Chloe Kim, executive director of the Podo Museum / Courtesy of Podo Museum
This humble recognition lies at the heart of the Podo Museum’s new exhibition, “We, Such Fragile Beings.”
“I’ve often wondered why we become so consumed by the skirmishes of daily life, why we hurl ourselves into endless conflict when, in truth, these problems are like molecules, [infinitesimally small against the vast scale of the cosmos],” reflected Chloe Kim, the museum’s executive director, at a recent press preview.
But the show doesn’t lean toward existential dread. Instead, it suggests that only by lingering in our shared finiteness and imperfection can we begin to explore the possibilities for connection.
“An experience that lifts us beyond our immediate concerns allows us to gain distance from what troubles us, opening the space to see and feel differently,” Kim mused.
Gathered under her curatorial vision are 13 artists from around the world, each exploring the delicate threads that quietly bind us together.

Installation view of the Podo Museum's new group exhibition, "We, Such Fragile Beings" / Courtesy of Podo Museum

Annabel Daou's "WHEN IN THE COURSE OF HUMAN EVENTS" (2019-20) / Courtesy of Podo Museum
Beginning with the opening line of the U.S. Declaration of Independence — “When in the course of human events, it becomes necessary to …” — Annabel Daou’s monumental scroll stretches from wall to floor in an unbroken sweep.
In place of the original declaration’s entreaty to political action, however, her handwritten lines, gathered from voices spanning continents and classes, speak of small, ordinary acts: “to dream in the night,” “to run for the hills,” “to butter your toast.” It’s a kind of collective declaration, a chorus of the everyday.
“What was really interesting to me was the sense of excitement — the possibility of rewriting or taking on the form of this U.S. document that was written by wealthy white men and putting it in the voices of people from across the world,” Daou said.

Maarten Baas' "Real Time Conveyor Belt Clock" (2025), left, and "Real Time XL The Artist" (2018) / Courtesy of Podo Museum
Another thread that binds us in our shared fragility is time itself, an unceasing current we can never swim against.
In the hands of artists like Maarten Baas and Lee Wan, the abstract flow of time becomes something we can see and feel.
Baas’ “Real Time Conveyor Belt Clock,” created specifically for the Jeju exhibition, makes this transformation visible.
In its endless video loop, workers in blue overalls assemble and dismantle paper clock hands on conveyor belts.

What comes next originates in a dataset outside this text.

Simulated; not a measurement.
{"formula": "Hf2IrGa", "space_group": "P2_1/m", "property": "electric field gradients and quadrupole couplings", "method": {"name": "r²SCAN", "program": "our DFT code", "known_error": "In our tests on 74 crystals, 83 quadrupole couplings of various elements lay typically 10% from the measured ones, and within 25% four times in five, though small ones can be far off."}, "notes": ["The gradients are for atoms at rest. Vzz is the tensor's principal value of largest size. A coupling is the size of eQVzz/h, for the isotope's tabulated quadrupole moment Q (Stone, IAEA, INDC(NDS)-0833, 2021). A site's number counts its element's sites in the structure's order. The gradients are calculated with harder PAW data than usual, which can change the gradients at elements other than Ir by about a tenth.", "Spin–orbit coupling is left out, which can move the gradients at and beside Hf and Ir. In our tests it moved some heavy elements' by next to nothing, and Bi's in Bi₂Se₃ by over half.", "The gradient at Ir is less sure than the known error says. In our repeats of gradients over 0.3 × 10²¹ V/m² that passed our other checks, our DFT code's and VASP's sizes differed by over a quarter at 17 of 48 sites of Ni and 12 of 44 of Ir, against 4% of all others."], "caution": "Some of these results are doubtful; see the notes after them.", "structure": {"cell": {"a": 5.433, "b": 4.225, "c": 6.901, "beta": 110.45}, "sites": [["Hf", "2e", 0.1936, 0.25, 0.4349], ["Hf", "2e", 0.2348, 0.25, 0.9165], ["Ir", "2e", 0.6524, 0.25, 0.2936], ["Ga", "2e", 0.6828, 0.25, 0.7838]], "relaxed_in": "r²SCAN", "starting_structure": "a calculated one from the Alexandria database"}, "values": {"sites": {"Hf1": {"Vzz_1e21_V_per_m2": -6.66, "asymmetry": 0.35, "isotope": "177Hf", "quadrupole_coupling_size_MHz": 543, "highest_NQR_line_MHz": 115}, "Hf2": {"Vzz_1e21_V_per_m2": -6.29, "asymmetry": 0.17, "isotope": "177Hf", "quadrupole_coupling_size_MHz": 512, "highest_NQR_line_MHz": 109}, "Ga": {"Vzz_1e21_V_per_m2": 10.0, "asymmetry": 0.23, "isotope": "69Ga", "quadrupole_coupling_size_MHz": 41.5, "highest_NQR_line_MHz": 20.9}}}, "ground_state": {"method": "r²SCAN", "program": "our DFT code", "energy_above_hull_meV_per_atom": 4, "magnetic_order": "none"}, "notes_on_the_results": {"notes": ["By Löwdin's projections, Ir's d orbitals hold 7.88 electrons, and dxy + dx²−y² − (dxz + dyz)/2 − dz² is −0.05, with z along the axis of Vzz. These counts move charge from anions to cations, so they compare only between sites with like neighbours, and to about 0.03 electron. A positive imbalance makes Vzz more positive, but uneven p orbitals, which aren't counted, often outweigh it.", "At Hf1, Hf2 and Ga, a coarser mesh of k-points may change the gradient by up to a quarter, or by 0.04 × 10²¹ V/m² where it is small."]}, "run_times": {"this_property": ["Our DFT code, r²SCAN single point with electric field gradients, 2 runs (8 atoms, 800 eV cutoff): 96 s (1,260 k-points) and 2.7 min (2,640 k-points) on 16 vCPUs (AMD EPYC).", "Our DFT code, r²SCAN single point (8 atoms, 560 k-points): 22 s on 16 vCPUs (AMD EPYC).", "Together these used 74 vCPU-minutes."]}}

With each passing minute, a new pair of hands takes shape, perfectly aligned with the time the viewer stands before it. Here, time is expressed as a tangible cycle of making and unmaking.

Lee Wan's "Proper Time" (2025) / Courtesy of Podo Museum
Meanwhile, Lee fills a blindingly white hallway with 560 clocks, each ticking to its own rhythm. Beneath every face is a name, birth year, occupation and nationality.
First presented at the Korean Pavilion during the 2017 Venice Biennale, “Proper Time” turns time into a deeply personal experience. A minute is never the same for everyone. For American doctors, Indian farmers, German students and Korean office workers, each clock beats to the pulse of a different existence.
“There’s a formula,” Lee explained. “By entering data from the people I interviewed — their income, their country’s GDP (gross domestic product), the average cost of a single meal, etc. — I calculated the speed of time for each person. In the end, the pace is shaped not only by individual income, but also by the power of the nations they inhabit.”

Robert Montgomery's "Love is The Revolutionary Energy" (2025) / Korea Times photo by Park Han-sol
The exhibition ends in the museum’s front yard with the glowing punch of Robert Montgomery’s outdoor work, its lightbulbs spelling out: “Love is the revolutionary energy that annihilates the shadows and collapses this distance between us.”
“We, Such Fragile Beings” runs through Aug. 8, 2026 at the Podo Museum.